Clashes between Syrian troops and suspected deserters reportedly killed 17 soldiers, a rights group said Saturday, as Arab foreign ministers condemned the murder of dozens of civilians during anti-regime protests.
The latest civilian bloodletting came on Friday as worshippers emerging from weekly Muslim prayers swarmed streets in the central protest hub of Homs and other towns urging a Libya-style no-fly zone to protect civilians and encourage army deserters.
The Syrian Observatory for Human Rights said security forces killed at least 36 people and reported that at least 17 Syrian soldiers were killed later in overnight clashes between troops and suspected deserters in Homs.
An activist on the ground quoted by the Observatory said "more than 40 people were killed or wounded and two armored vehicles destroyed" in the fighting in Bab al-Sebaa district after an officer and dozens of soldiers defected.
There was more bloodshed Saturday when three civilians were killed and several wounded by gunfire from Syrian forces in the restive Homs neighborhoods of Baba Amr and Deir Balaa, the Observatory said.
Friday's violence prompted a new stern warning from the foreign ministers of the 22-strong Arab League which called on member Syria to stop the deadly crackdown on pro-democracy protesters
"The Arab ministerial committee expressed its rejection of the continued killings of civilians in Syria and expressed its hope that the Syrian government will take the necessary measures to protect them," they said in a statement.
An Arab League ministerial committee on Syria met Wednesday in Damascus with Syrian President Bashar Assad in a bid to spur a dialogue between him and the opposition.
The task force is due to meet with Syrian officials on Sunday in Qatar to try to reach "serious results and an exit to the Syrian crisis," the Arab League said.
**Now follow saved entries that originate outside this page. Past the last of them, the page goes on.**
Estimated by a model fitted to DFT

According to ML-predicted HSE06 hybrid DFT, Fe at the Zr position paired with a Co interstitial in ordered Hf0.5Zr0.5O2 in Pc, #7 (an ordered alloy) has a pair binding energy (Fermi level in the middle of the gap, positive = bound) of 0.96 eV.
At the ML-HSE06 hybrid DFT level, Ga migration by the interstitial mechanism in GeO2 in P42/mnm (rutile, charge +3) shows a migration barrier of 0.29 eV.
According to ML-predicted HSE06 hybrid DFT, Bi at the Si position paired with a Cu interstitial in zinc-blende Si0.5Ge0.5 (an ordered alloy) has a pair binding energy (Fermi level in the middle of the gap, positive = bound) of -0.2 eV.
At the ML-predicted HSE06 hybrid DFT level, diffusion of Zn-site Zr via Zn vacancies in ZnS in F-43m, #216 (zinc-blende, charge state 0) shows a migration barrier of 1.59 eV.
According to ML-estimated r2SCAN meta-GGA, Re diffusing interstitially in MoS2 in P63/mmc, #194 (bulk 2H, charge state +3) has a migration barrier of 1.54 eV.
At the estimated r2SCAN meta-GGA level, Nb diffusing interstitially in Si2N2O in Cmc21, #36 (orthorhombic, charge state +2) shows a migration barrier of 0.92 eV.
According to surrogate HSE06 hybrid DFT, a substitutional Be atom paired with a Cr interstitial in Ge has a pair binding energy (Be_Ge′′ + Cr_i• -> (Be_Ge–Cr_i)′, positive = bound) of 0.9 eV.
According to surrogate r2SCAN meta-GGA, diffusion of Te-site O via Te vacancies in ZnTe (charge state 0) has a migration barrier of 2.03 eV.
At the surrogate HSE06 hybrid DFT level, Be on Al's site next to Sr on Al's site in wurtzite AlN in P63mc shows a pair binding energy (Be_Al′ + Sr_Al′ -> (Be_Al–Sr_Al)′′, positive = bound) of -0.2 eV.
At the estimated HSE06 hybrid DFT level, Pd migration by the interstitial mechanism in Ga2O3 in C2/m (β-phase, charge +1) shows a migration barrier of 0.26 eV.
At the ML-estimated HSE06 hybrid DFT level, Pt diffusing interstitially in BN in P63/mmc, #194 (hexagonal, charge state +2) shows a migration barrier of 0.61 eV.
According to ML-estimated HSE06 hybrid DFT, Sb at the Ti position paired with interstitial Ti in rutile TiO2 has a pair binding energy (Sb_Ti• + Ti_i••• -> (Sb_Ti–Ti_i)••••, positive = bound) of -0.09 eV.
Estimated by a model fitted to DFT

| compound | theory | remark | work of separation [J m-2] |
|---|---|---|---|
| C15 ZrW2(110) on orthorhombic ScGe2(010) | ML-estimated r2SCAN+rVV10 | - | 4.2 |
| Pm-3m PaIr3(100) on R-3m AgScO2(01-12) | ML-estimated r2SCAN+rVV10 | this method failed a lab check: work of separation | 2.2 |
| trigonal Co2AlSi2(01-11) on tetragonal BaO2(001) | ML-estimated r2SCAN+rVV10 | this method failed a lab check: work of separation | 1.9 |
| cubic ZrIr3(100) on cubic MgAu(110) | ML-estimated r2SCAN+rVV10 | - | 3.3 |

Estimated by a model fitted to DFT

{"formula": "α-quartz GeO₂", "sg": "P3₁21", "case": "migration of the sulfur interstitial, 2- charge state", "xc": "surrogate r²SCAN", "migration barrier [eV]": 0.53}
{"formula": "beta-Ga₂O₃", "case": "gallium vacancy defect next to a gallium-on-oxygen antisite defect", "xc": "ML-estimated HSE06", "E_bind (positive = bound) for Ga_O[+3] + Vac_Ga[-2] -> (Ga_O–Vac_Ga)[+1] [eV]": 6.16}
{"formula": "bulk 2H-WS₂", "sg": "P6₃/mmc", "case": "migration of the indium interstitial, 1+ charge state", "xc": "ML-estimated HSE06", "migration barrier [eV]": 1.36}
{"formula": "3C-SiC", "sg": "F4̄3m", "case": "germanium incorporated on the silicon sublattice next to silver incorporated on the silicon sublattice", "xc": "ML-predicted HSE06", "E_bind (positive = bound) for Fermi energy at the valence band edge [eV]": -0.12}
{"formula": "zinc-blende GaAs", "sg": "F4̄3m", "case": "gallium vacancy defect next to selenium incorporated on the arsenic sublattice", "xc": "ML-predicted HSE06", "remark": "shallow levels aren't counted", "(-1/-2) level relative to the valence band maximum [eV]": 0.45}
{"formula": "tetragonal ZrO₂", "sg": "P4₂/nmc", "case": "migration of the lanthanum interstitial, 3+ charge state", "xc": "ML-r²SCAN", "migration barrier [eV]": 2.27}
{"formula": "rutile (TiO₂)", "case": "copper interstitial next to sodium incorporated on the titanium sublattice", "xc": "ML-predicted HSE06", "E_bind (positive = bound) for Na_Ti[-1] + Cuᵢ[+2] -> (Na_Ti–Cuᵢ)[+1] [eV]": 0.45}
{"formula": "HfO2", "sg": "Pca21", "case": "Te migration by the interstitial mechanism, polar orthorhombic, charge +2", "xc": "surrogate r²SCAN", "migration barrier [eV]": 1.59}
{"formula": "rhombohedral YOF", "sg": "R3̄m", "case": "migration of the gold interstitial, 1+ charge state", "xc": "estimated r²SCAN", "migration barrier [eV]": 1.39}
{"formula": "tetragonal SnO", "sg": "P4/nmm", "case": "migration of the cobalt interstitial, 2+ charge state", "xc": "ML-estimated r²SCAN", "migration barrier [eV]": 0.66}
{"formula": "alpha-Al₂O₃", "sg": "R3̄c", "case": "phosphorus incorporated on the oxygen sublattice next to nitrogen incorporated on the oxygen sublattice", "xc": "ML-HSE06", "remark": "shallow levels aren't counted", "(+2/+1) level relative to the valence band maximum [eV]": 2.66}
{"formula": "w-AlN", "case": "nickel interstitial next to carbon incorporated on the aluminum sublattice", "xc": "ML-estimated HSE06", "E_bind (positive = bound) for Fermi energy at the valence band edge [eV]": -0.15}
{"formula": "CuAu-I ordered In₀.₅Ga₀.₅As", "case": "strontium incorporated on the gallium sublattice next to magnesium incorporated on the indium sublattice, an ordered alloy", "xc": "estimated HSE06", "remark": "shallow levels aren't counted", "(0/-1) level relative to the valence band maximum [eV]": 0.19}
{"formula": "Si-I", "case": "fluorine interstitial next to the chromium interstitial", "xc": "ML-estimated HSE06", "E_bind (positive = bound) for neutral defects [eV]": 1.73}
{"formula": "sinoite (Si₂N₂O)", "case": "fluorine interstitial next to an oxygen-on-nitrogen antisite defect", "xc": "ML-estimated HSE06", "E_bind (positive = bound) for O_N[-1] + Fᵢ[-1] -> (O_N–Fᵢ)[-2] [eV]": 1.64}
{"formula": "quartz (SiO₂)", "sg": "P3₂21", "case": "yttrium incorporated on the silicon sublattice next to sodium incorporated on the silicon sublattice", "xc": "surrogate HSE06", "remark": "shallow levels aren't counted", "(-1/-2) level relative to the valence band maximum [eV]": 3.1}
{"formula": "cubic InP", "sg": "F4̄3m", "case": "titanium incorporated on the indium sublattice next to selenium incorporated on the phosphorus sublattice", "xc": "ML-predicted HSE06", "E_bind (positive = bound) for Se_P[+1] + Ti_In[0] -> (Se_P–Ti_In)[+1] [eV]": 0.11}
{"formula": "diamond (C)", "case": "substitutional magnesium impurity next to a substitutional calcium impurity", "xc": "ML-estimated HSE06", "E_bind (positive = bound) for Ca_C[+1] + Mg_C[0] -> (Ca_C–Mg_C)[+1] [eV]": 7.69}
{"formula": "InGaZnO₄", "sg": "P2/m", "case": "silicon incorporated on the indium sublattice next to aluminum incorporated on the gallium sublattice, an ordered alloy", "xc": "ML-predicted HSE06", "E_bind (positive = bound) for Fermi energy at the conduction band edge [eV]": 0.04}
{"formula": "BN", "sg": "F-43m", "case": "Zn on B's site next to a vacancy of N", "xc": "ML-estimated HSE06", "E_bind (positive = bound) for Zn_B[-1] + Vac_N[-1] -> (Zn_B–Vac_N)[-2] [eV]": 2.31}
{"formula": "wurtzite BeO", "sg": "P6₃mc", "case": "lanthanum incorporated on the beryllium sublattice next to arsenic incorporated on the oxygen sublattice", "xc": "surrogate HSE06", "E_bind (positive = bound) for Fermi energy at the conduction band edge [eV]": 0.9}
{"formula": "zircon-type ZrSiO₄", "sg": "I4₁/amd", "case": "oxygen-vacancy-assisted migration of oxygen-site bromine, 3+ charge state", "xc": "ML-predicted r²SCAN", "migration barrier [eV]": 2.79}
{"formula": "zinc-blende AlAs", "case": "lithium interstitial next to the hydrogen interstitial", "xc": "ML-HSE06", "E_bind (positive = bound) for Hᵢ[+1] + Liᵢ[+1] -> (Hᵢ–Liᵢ)[+2] [eV]": -0.26}
{"formula": "bixbyite In₂O₃", "sg": "Ia3̄", "case": "germanium incorporated on the indium sublattice next to arsenic incorporated on the oxygen sublattice", "xc": "ML-HSE06", "remark": "shallow levels aren't counted", "(+6/+4) level relative to the valence band maximum [eV]": 0.78}
{"formula": "wurtzite GaN", "sg": "P6₃mc", "case": "niobium incorporated on the gallium sublattice next to carbon incorporated on the nitrogen sublattice", "xc": "surrogate HSE06", "E_bind (positive = bound) for C_N[-1] + Nb_Ga[+2] -> (C_N–Nb_Ga)[+1] [eV]": 1.5}
{"formula": "zinc-blende GaSb", "sg": "F4̄3m", "case": "migration of the boron interstitial, 1- charge state", "xc": "ML-HSE06", "migration barrier [eV]": 0.79}
{"formula": "hexagonal La₂O₃", "case": "silicon incorporated on the lanthanum sublattice next to phosphorus incorporated on the oxygen sublattice", "xc": "ML-predicted HSE06", "E_bind (positive = bound) for neutral defects [eV]": 3.49}
{"formula": "zinc-blende GaP", "sg": "F4̄3m", "case": "migration of the ruthenium interstitial, neutral charge state", "xc": "surrogate r²SCAN", "migration barrier [eV]": 0.98}
{"formula": "Ge-I", "case": "substitutional chlorine impurity next to a substitutional carbon impurity", "xc": "ML-HSE06", "remark": "shallow levels aren't counted", "(+2/+1) level relative to the valence band maximum [eV]": 0.11}
{"formula": "molybdenite (MoS₂)", "sg": "P6₃/mmc", "case": "oxygen interstitial next to tantalum incorporated on the molybdenum sublattice", "xc": "surrogate HSE06", "E_bind (positive = bound) for neutral defects [eV]": 0.11}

Most of Friday's killings took place in Homs and in Hama, in the north, as Syrian security forces encircled mosques to prevent anti-regime demonstrations and fired live rounds on protesters, the Observatory said.
More than 100 people were wounded and 500 were arrested, it said.
Hama and Homs are at the front line of the anti-regime protests that have rocked Syria since mid-March, since when the U.N. estimates more than 3,000 people, mostly civilians, have been killed.
The Observatory's chief Rami Abdul Rahman told AFP in Nicosia that Homs had seen the "highest number of martyrs to date" since the protest movement unfolded, accounting for 40 percent of protesters' deaths.
The latest violence was the deadliest in nearly six months to occur on a Friday, the day worshippers emerging from weekly prayers at mosques defy the security forces and swarm the streets to rally against the regime.
The worst day's violence was on April 22, when toll reached 72.
Each Friday protesters rally around a theme.
This time they demanded the imposition of a no-fly zone to protect civilians and to encourage soldiers to defect -- like the U.N.-mandated no-fly zone over Libya that helped topple dictator Moammar Gadhafi.
"We call on the international community to impose a no-fly zone so that the Syrian Free Army can function with greater freedom," the Syrian Revolution 2011, one of the main movers behind the dissent, said on its Facebook page.
A defecting army officer who has taken refuge in Turkey, Colonel Riad al-Asaad, claimed in July to have established an opposition armed force called the "Syrian Free Army," but its strength and numbers are unknown.
Meanwhile the U.S. firm Blue Coat Systems which specializes in Internet censoring equipment on Friday confirmed that Syria was using its products to block web activity.
And a Syrian-born U.S. citizen Mohammed Anas Haitham Soueid, 47, pleaded not guilty in a U.S. court Friday to charges he had spied on anti-Assad protesters for Syrian intelligence. He was remanded in custody for trial on March 5.